The SHPFs directly address the need for efficient AWH in arid climates by combining high uptake at low RH with rapid and repeatable sorption–desorption cycles. KGM-induced porosity increases interfacial area and facilitates fast vapor transport, while the thermoresponsive HPC lowers the effective desorption temperature via hydrophilic–hydrophobic switching, enabling >70% water release in 10 minutes at only 60 °C. The polymer network immobilizes LiCl and prevents salt aggregation, maintaining kinetics and capacity over many cycles. The resulting daily water yields (up to 13.3 L kg^-1 at 30% RH) and high water collection efficiency indicate strong potential for practical implementation.
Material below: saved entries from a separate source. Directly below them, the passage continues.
Bi2CdS6Si (C2/m); ML-DFT (r2SCAN); ΔE_f: -0.5 eV atom⁻¹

Learned estimates of DFT results for known or invented materials (not calculations).

Task: estimate the ML-DFT (r2SCAN) result for Ca$_{6}$Ni$_{2}$Sc (No. 71).
Answer: imaginary part of the interband dielectric function at 1.25 eV 21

Output of a DFT surrogate for real and hypothetical materials.

Task: estimate the ML-r2SCAN shifted to the HSE06 gap result for Ba2Pd3S8 (space group R-3m).
Answer: direct absorption onset at α = 1 μm⁻¹ 1.61 eV

Q: What does ML-r²SCAN give for tetragonal Sr3Mg2AlGe3 (space group P-4m2)?
A: The reflectance trough wavelength is 557 nm.

Q: What does ML-r²SCAN give for orthorhombic YRhGa (space group Cmcm)?
A: The elastic constant C12 is 83 GPa.

Task: estimate the ML-r²SCAN result for monoclinic InHTe (space group C2/m).
Answer: high-frequency polarizability α∞ 14.1 Å³ per formula unit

Compound; Symmetry; Functional; SOC-corrected cohesive energy [eV atom⁻¹]
Au2Pt3In; Pmc2_1; ML-r2SCAN; 4.3
La2Cu7KO7; P2_1/c; ML-r2SCAN; 4.8
Ga2NiTe4; P1; ML-r2SCAN+rVV10; 3.1
In3AuPd5; P6_3/mcm; ML-r2SCAN; 3.9
Pd2La2GeSb; P-6m2; ML-r2SCAN; 4.8
Ga4PdIr3La2; Cm; ML-r2SCAN; 5.0
Ag2IrY6; P-62m; ML-r2SCAN; 4.5
Ni8Ta3Ti; P6/mmm; ML-r2SCAN; 5.7
Mo6VNb5; Immm; ML-r2SCAN; 6.0
Ca2Zn12Al5; R-3m; ML-r2SCAN; 2.3
RhFeB3; Cmcm; ML-r2SCAN; 5.9
NiAsSb; Cm; ML-r2SCAN; 3.5
WPTe; Immm; ML-r2SCAN; 4.5
PbV2Sc3LuO12; C2/c; ML-r2SCAN; 6.4
ZnAu2F8; C2/m; ML-r2SCAN+rVV10; 3.0
Mg3AlBa; I4mm; ML-r2SCAN; 2.2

- LuRbSe₂ [R-3m, #166], temperature: 300 K: ML-r2SCAN+rVV10 isotopically pure lattice thermal conductivity 4 W/(m K)
- C₅H₄N₂O₅Sr [P2₁/c, #14], temperature: 300: ML-r²SCAN mean lattice thermal conductivity with one isotope of each element at 300 K by the Boltzmann equation in r2SCAN 1.7 W/(m K)
- Li16Fe8CrB7O32 [P1], at 300 K: ML-r2SCAN+U isotopically pure lattice thermal conductivity 7 W/(m K)
- skutterudite CeP₁₂Ru₄, temperature: 300 K: ML-r²SCAN isotopically pure lattice thermal conductivity 16 W/(m K)
- CuLiSe₄SnSr [Cm, #8], temperature: 300 K: ML-r²SCAN isotopically pure lattice thermal conductivity 1.1 W/(m K)
- WP2O8 [C2/c], at 300 K: ML-r²SCAN isotopically pure lattice thermal conductivity 4 W/(m K)
- B₄O₇Sn [Cmcm, #63], temperature: 300 K: ML-r²SCAN isotopically pure lattice thermal conductivity 8 W/(m K)
- AsCsGeSe [P6₃mc, #186], temperature: 300: ML-r²SCAN mean lattice thermal conductivity with one isotope of each element at 300 K by the Boltzmann equation in r2SCAN 1.2 W/(m K)
- O₆Si₂SnSr [I4₁/a, #88], temperature: 300 K: ML-r²SCAN isotopically pure lattice thermal conductivity 1.4 W/(m K)
- CdIn₂O₆Sn [Ibca, #73], temperature: 300: ML-r²SCAN mean lattice thermal conductivity with one isotope of each element at 300 K by the Boltzmann equation in r2SCAN 6 W/(m K)
- S₈Si₃Sn [P-1, #2], temperature: 300 K: ML-r2SCAN+rVV10 isotopically pure lattice thermal conductivity 2.7 W/(m K)
- Zn2V2O7 [P-1], at 300 K: ML-r²SCAN isotopically pure lattice thermal conductivity 2.4 W/(m K)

Machine-learning estimates for possibly hypothetical materials (not first-principles results)

La8Tl3SbPd8 (Amm2)
functional: ML-r²SCAN
single-crystal elastic constant C13: 59 GPa

BaMg2Ga2Cu6 (P-62m)
functional: ML-r²SCAN
single-crystal elastic constant C13: 42 GPa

Formula & Space group & Functional & Incompressibility [GPa] \\
\hline
CaO$_{12}$Re$_4$Sr$_3$ & P2$_1$/c & ML-DFT-r2SCAN & 193 \\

Fe2Ge2O7 (space group P-1, No. 2) by ML-r2SCAN+U => J_s 0.002 T
Fe3LaN4 (space group P-4m2) by ML-r2SCAN => J_s 0.002 T
V7Cr16Sn8WS48 (space group Pmma) by ML-r2SCAN+rVV10 => J_s 0.217 T
Cu13S7 (space group P2/c, No. 13) by ML-r2SCAN+U+rVV10 => J_s 0.021 T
Learned estimates of DFT results for real and hypothetical materials.

When MgGeP2(100) [I-42d] with a CsF(100) [Fm-3m] overlayer is calculated with ML-r2SCAN+rVV10 (remark: this method failed a lab check), the work of separation is 0.44 J/m². When Pm-3m TiIr3(100) on Cc Cu2SiSe3(010) is calculated with ML-r2SCAN+rVV10 (remark: this method failed a lab check), the work of separation is 3.10 J/m². We ran ML-r2SCAN+rVV10 on P4/mmm TiAl(001) on I41/amd Sn(101) (remark: this method failed a lab check) and found that its work of separation is 3.31 J/m². When Amm2 BaTiO3(010) on P6/mmm ScB2(10-11) is calculated with ML-r2SCAN+rVV10 (remark: this method failed a lab check), the work of separation is 1.92 J/m². We ran ML-r2SCAN+rVV10 on P2/c InNbO4(010) on Pnma SnS(100) (remark: this method failed a lab check) and found that its work of separation is 0.56 J/m². When Cmcm SnSe(010) on Pnma Ca3AsN(100) is calculated with ML-r2SCAN+rVV10 (remark: this method failed a lab check), the work of separation is 1.07 J/m². We ran ML-r2SCAN+rVV10 on Ho2O3(110) [Ia-3] with a ThNi2(10-11) [P6/mmm] overlayer (remark: this method failed a lab check) and found that its work of separation is 1.78 J/m². We ran ML-r2SCAN+rVV10 on PbBrF(001) [P4/nmm] with an YNbO4(22-1) [C2/c] overlayer (remark: this method failed a lab check) and found that its work of separation is 0.65 J/m². We ran ML-r2SCAN+rVV10 on MgSe(100) [Fm-3m] with a GaPO4(0001) [P3_121] overlayer (remark: this method failed a lab check) and found that its work of separation is 1.35 J/m². When Sb2S3(100) [Pnma] with a C(111) [Fd-3m] overlayer is calculated with ML-r2SCAN+rVV10 (remark: this method failed a lab check), the work of separation is 2.14 J/m². When Gd2BiO2(001) [I4/mmm] with a Cu6Sn5(001) [C2/c] overlayer is calculated with ML-r2SCAN+rVV10 (remark: this method failed a lab check), the work of separation is 2.31 J/m². When Ta2O5(110) [C2/c] with a CdBr2(0001) [P6_3mc] [4H polytype] overlayer, lattice match 2 is calculated with ML-r2SCAN+rVV10 (remark: this method failed a lab check), the work of separation is 0.29 J/m². We ran ML-r2SCAN+rVV10 on Rh2P(111) [Fm-3m] with a MoTe2(0001) [P6_3/mmc] overlayer (remark: this method failed a lab check) and found that its work of separation is 1.12 J/m². When SrCaSi(001) [Pnma] with a TiC(100) [Fm-3m] overlayer, lattice match 2 is calculated with ML-r2SCAN+rVV10 (remark: this method failed a lab check), the work of separation is 1.17 J/m². When InP(100) [F-43m] with a TaN(10-10) [P-6m2] overlayer is calculated with ML-r2SCAN+rVV10 (remark: this method failed a lab check), the work of separation is 0.92 J/m². We ran ML-r2SCAN+rVV10 on Rb2PtS2(001) [Immm] with a BaSi2O5(100) [Pnma] overlayer, lattice match 3 (remark: this method failed a lab check) and found that its work of separation is 0.75 J/m².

Properties predicted by machine learning for real and hypothetical materials

Calculations on AlCu2Ge (space group Cmcm) with ML-r2SCAN meta-GGA yield an electrical resistivity at 300 K of 10.6 μΩ-cm.
With ML-r2SCAN meta-GGA, we obtain for MgPPd5 (space group P4/mmm) an electrical resistivity at 300 K of 10.0 μΩ-cm.
With ML-r2SCAN meta-GGA, we obtain for manganese aluminum germanide (MnAlGe) (space group Amm2) an electrical resistivity at 300 K of 58 μΩ-cm.
Calculations on Al5Dy2Pd2SnTl2 (space group C2) with ML-r2SCAN meta-GGA yield an electrical resistivity at 300 K of 27.3 μΩ-cm.
Calculations on As3CZr4 (space group Pm-3m) with ML-r2SCAN meta-GGA yield an electrical resistivity at 300 K of 34.2 μΩ-cm.
Calculations on Ti3VPtW2C5 (space group P31m) with ML-PBEsol+SOC yield an electrical resistivity at 300 K of 59 μΩ-cm.
Calculations on Al12LaNi3Sr2 (space group Pmma) with ML-r2SCAN meta-GGA yield an electrical resistivity at 300 K of 26.6 μΩ-cm.
With ML-r2SCAN meta-GGA, we obtain for La2SmSr2 (space group C2/m) an electrical resistivity at 300 K of 122 μΩ-cm.
Calculations on SnSr (space group Cmcm) with ML-r2SCAN meta-GGA yield an electrical resistivity at 300 K of 47 μΩ-cm.
With ML-r2SCAN meta-GGA, we obtain for Mn5Si3 (space group Pbam) an electrical resistivity at 300 K of 92 μΩ-cm.
Calculations on Ga2Sn (space group P6/mmm) with ML-r2SCAN meta-GGA yield an electrical resistivity at 300 K of 10.4 μΩ-cm.
With ML-r2SCAN meta-GGA, we obtain for LaS2Y (space group R-3m) an electrical resistivity at 300 K of 22.6 μΩ-cm.
Calculations on LiTe (space group Fm-3m) with ML-r2SCAN meta-GGA yield an electrical resistivity at 300 K of 30.9 μΩ-cm.
Calculations on IrSb2V (space group P4/nmm) with ML-r2SCAN meta-GGA yield an electrical resistivity at 300 K of 50 μΩ-cm.
Calculations on Ca7MgZn35Sn5Pd16 (space group Immm) with ML-r2SCAN meta-GGA yield an electrical resistivity at 300 K of 33.5 μΩ-cm.
With ML-PBEsol+SOC, we obtain for L12 Pt3V an electrical resistivity at 300 K of 20.3 μΩ-cm.
With ML-GGA-PBEsol, we obtain for GdRhIn3 (space group I4mm) an electrical resistivity at 300 K of 30.6 μΩ-cm.
Calculations on zirconium nitride (ZrN) (space group R-3m) with ML-r2SCAN meta-GGA yield an electrical resistivity at 300 K of 26.2 μΩ-cm.
With ML-r2SCAN meta-GGA, we obtain for CoNdSb2 (space group P4/nmm) an electrical resistivity at 300 K of 38.0 μΩ-cm.
With ML-r2SCAN meta-GGA, we obtain for B12Be3LiTa8 (space group Imm2) an electrical resistivity at 300 K of 15.8 μΩ-cm.
Calculations on CuFeZr (space group P63mc) with ML-PBEsol+SOC yield an electrical resistivity at 300 K of 82 μΩ-cm.
With ML-r2SCAN meta-GGA, we obtain for TiVSb (space group P4/nmm) an electrical resistivity at 300 K of 49 μΩ-cm.
With ML-GGA-PBEsol, we obtain for Ni2AlIn (space group Fm-3m) an electrical resistivity at 300 K of 7.6 μΩ-cm.
With ML-GGA-PBEsol, we obtain for As4C2CoTi3 (space group R-3m) an electrical resistivity at 300 K of 28.4 μΩ-cm.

Values estimated by a neural network for known or invented materials (not calculations)

Hf3CoNi2Al3 [No. 189]
functional: ML-r²SCAN
T_lum (film thickness 10 nm): 16.8 %

Ti3V2Ir [Cmmm]
functional: ML-r²SCAN
T_lum (film thickness 10 nm): 18.6 %

Tb2Ge2CuAgAu2 [P-4m2]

The thin-film format suggests that multilayer sorbent beds or vertical arrays could further boost areal productivity and device compactness. Overall, the materials system provides a scalable, low-cost route to decentralized freshwater generation in water-stressed regions.

Conclusion

This work introduces super hygroscopic polymer films (SHPFs) comprising KGM, HPC, and LiCl that deliver high water uptake and rapid cycling under low RH conditions. The films leverage hierarchical porosity for fast sorption and HPC’s thermo-responsiveness for low-temperature desorption, achieving 14–24 cycles per day and daily water yields up to 13.3 L kg^-1. The simple, scalable casting process and sustainable, inexpensive components highlight a practical pathway toward atmospheric water harvesting in arid environments. Future directions include engineering multilayered or vertically stacked sorbent architectures to increase areal productivity, optimizing polymer composition and thickness for specific climates, integrating passive or solar-driven heating for energy-efficient desorption, and long-term outdoor durability testing across diverse environmental conditions.